Imagine a world of ants whom live like you and I. Walk through their living room and into their kitchen. Walk past the table made of sticks to the counter where you’ll find an ant-size setup for manual pour over coffee. Open the cupboard where are you will find an airtight container filled to its rim with 50 or 60 coffee grounds. It looks like the aunt that lives here must have gathered them from somebody else’s kitchen counter, not yours of course. As you are looking at these grounds you see in your peripheral vision a grinder. After all to and ant, these coffee grounds are huge.

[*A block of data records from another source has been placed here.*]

Learned estimates of DFT results for known or invented materials (not first-principles results)

C2H5AgN2O5 [P21/c] by ML-r2SCAN+rVV10 -> hole effective mass mh* 5.2 m_0
AlGa [#2] by ML-r2SCAN -> plasma frequency ωp 9.91 eV
bilayer Au2Se3O10 by ML-r2SCAN+rVV10 (remark: this method failed a lab check) -> work of separation W_sep 0.396 J/m2
YCsTe4 [#125] by ML-r2SCAN+rVV10 and PBEsol -> εs 13.4
Ni4WV (111) [#12] by ML-r2SCAN -> E_vac − EF 4.60 eV
Si/Si0.6875Ge0.1875Sn0.125 on AlAs0.9375P0.0625(001) by ML-HSE06 + SOC (remark: this method failed a lab check) -> conduction band offset of Si0.6875Ge0.1875Sn0.125 with respect to Si 0.42 eV
Os(0001) bonded to rhombohedral trifluoride-structured AlF3(11−20) by ML-r2SCAN+rVV10 (remark: this method failed a lab check) -> W_sep 0.35 J/m2
K0.5Na0.5Ta0.5Nb0.5O3/Sr0.5Pb0.5Hf0.75Ti0.25O3 heterojunction (substrate: SrTiO3(001)) by an ML model of a dielectric-dependent hybrid + SOC (remark: this method failed a lab check) -> valence band offset of K0.5Na0.5Ta0.5Nb0.5O3 with respect to Sr0.5Pb0.5Hf0.75Ti0.25O3 -1.18 eV
melt-quenched amorphous Si30Se70 by ML-r2SCAN with HSE06's shift (remark: a learned potential made the glass; this method failed a lab check) -> estimated Tauc gap energy ET 2.43 eV
Pt2PdSrGe2 [#164] by ML-r2SCAN -> plasma frequency ωp 5.76 eV
AgAlSe2(101) [I-42d]/WSe2(0001) [P6_3/mmc] heterointerface, fit 2 by ML-r2SCAN+rVV10 with HSE06 band edges -> valence band offset of AgAlSe2 with respect to WSe2 -0.83 eV
Sn2LaLiSe6 [#9] by ML-HSEsol (remark: without LO-TO splitting) -> top zone-centre optical mode 311 1/cm
melt-quenched amorphous Ta31Te10Se59 by ML-r2SCAN+rVV10 (remark: a learned potential made the glass) -> tensile modulus 38.5 GPa
Rh(001) bonded to Ga2O3(01−12) (corundum type) by ML-r2SCAN+rVV10 with HSE06 band edges -> φBn 1.62 eV
Ga2Sm2GdLa [#164] by ML-r2SCAN -> G 28.7 GPa
SrTe [Fm-3m], Te migration by the interstitial mechanism, path: the easiest by ML-HSE06 on a learned potential's paths -> migration barrier Em 0.14 eV
GeSiTe3 [#162], neutral V_Te center, Te-rich by ML-r2SCAN+rVV10 -> defect formation energy 1.22 eV
P6/mmm YSi2(10-11) on Fd-3m TiW(111) [bcc (111)] by ML-r2SCAN+rVV10 (remark: this method failed a lab check) -> W_sep 3.78 J/m2
Bi5Nd3O12 [#141] by ML-r2SCAN+U -> G 35.9 GPa
RaAgP(0001) [P6_3/mmc] contacted by HfRu(111) [Pm-3m] by ML-r2SCAN+rVV10 with HSE06 band edges (remark: this method failed a lab check) -> φBn 0.48 eV
C17H14O5S [#2] by ML-r2SCAN+rVV10 -> direction-averaged phonon thermal conductivity of the isotopically pure crystal at 300 K from the Boltzmann transport equation with r2SCAN 1.49 W/(m K)
crystalline VN on amorphous Al2O3 with 4.5 O/nm² between them by ML-r2SCAN (remark: a learned potential made the glass; this method failed a lab check) -> effective workfunction Φ_eff 5.59 eV
TiN(100) [Fm-3m]/LuS(100) [Fm-3m] by ML-r2SCAN+rVV10 (remark: this method failed a lab check) -> W_sep 1.10 J/m2
Zn3NbZr10Sb4 (0001) [#189] by ML-RPBE -> RPBE ΔE_ads(*O) -3.16 eV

Here’s my point and introduction to what I call the “giant ant rule”. If an aunt could drink coffee theoretically there is a-grind size: amount of coffee: amount of water-ratio to consider. The ant should be able to grind your grounds to a smaller size, using 1 g of coffee and 16 g of water, it should be able to produce on a much smaller level coffee that tastes the same as your larger scale coffee. This is where this concept gets mind blowing. If water molecules and all other chemistry aspects allowed for an ant to brew coffee, would it have to be brewed faster than 3 and ½ minutes?? The answer may surprise you as it is a resounding YES! There is a wide misconception in the coffee world today that coffee must be brewed in approximately 3 ½ minutes. This is due to the misunderstanding of the ratio of grind size: amount of coffee: amount of water. This ratio ultimately determines the amount of time to brew. Take yourself back to the ant home. The ant had to grind your ground coffee smaller because it wanted to produce and ant-size pot of coffee, and you’re grounds, are simply put, ridiculously huge for its pot. This is key to the understanding of this concept, as you (or the ant) grinder coffee finer, you decrease the surface area of the coffee causing it to extract flavors much faster. Therefore a shorter brew time is needed. Think about the fast extraction time of espresso, this is the concept I am talking about.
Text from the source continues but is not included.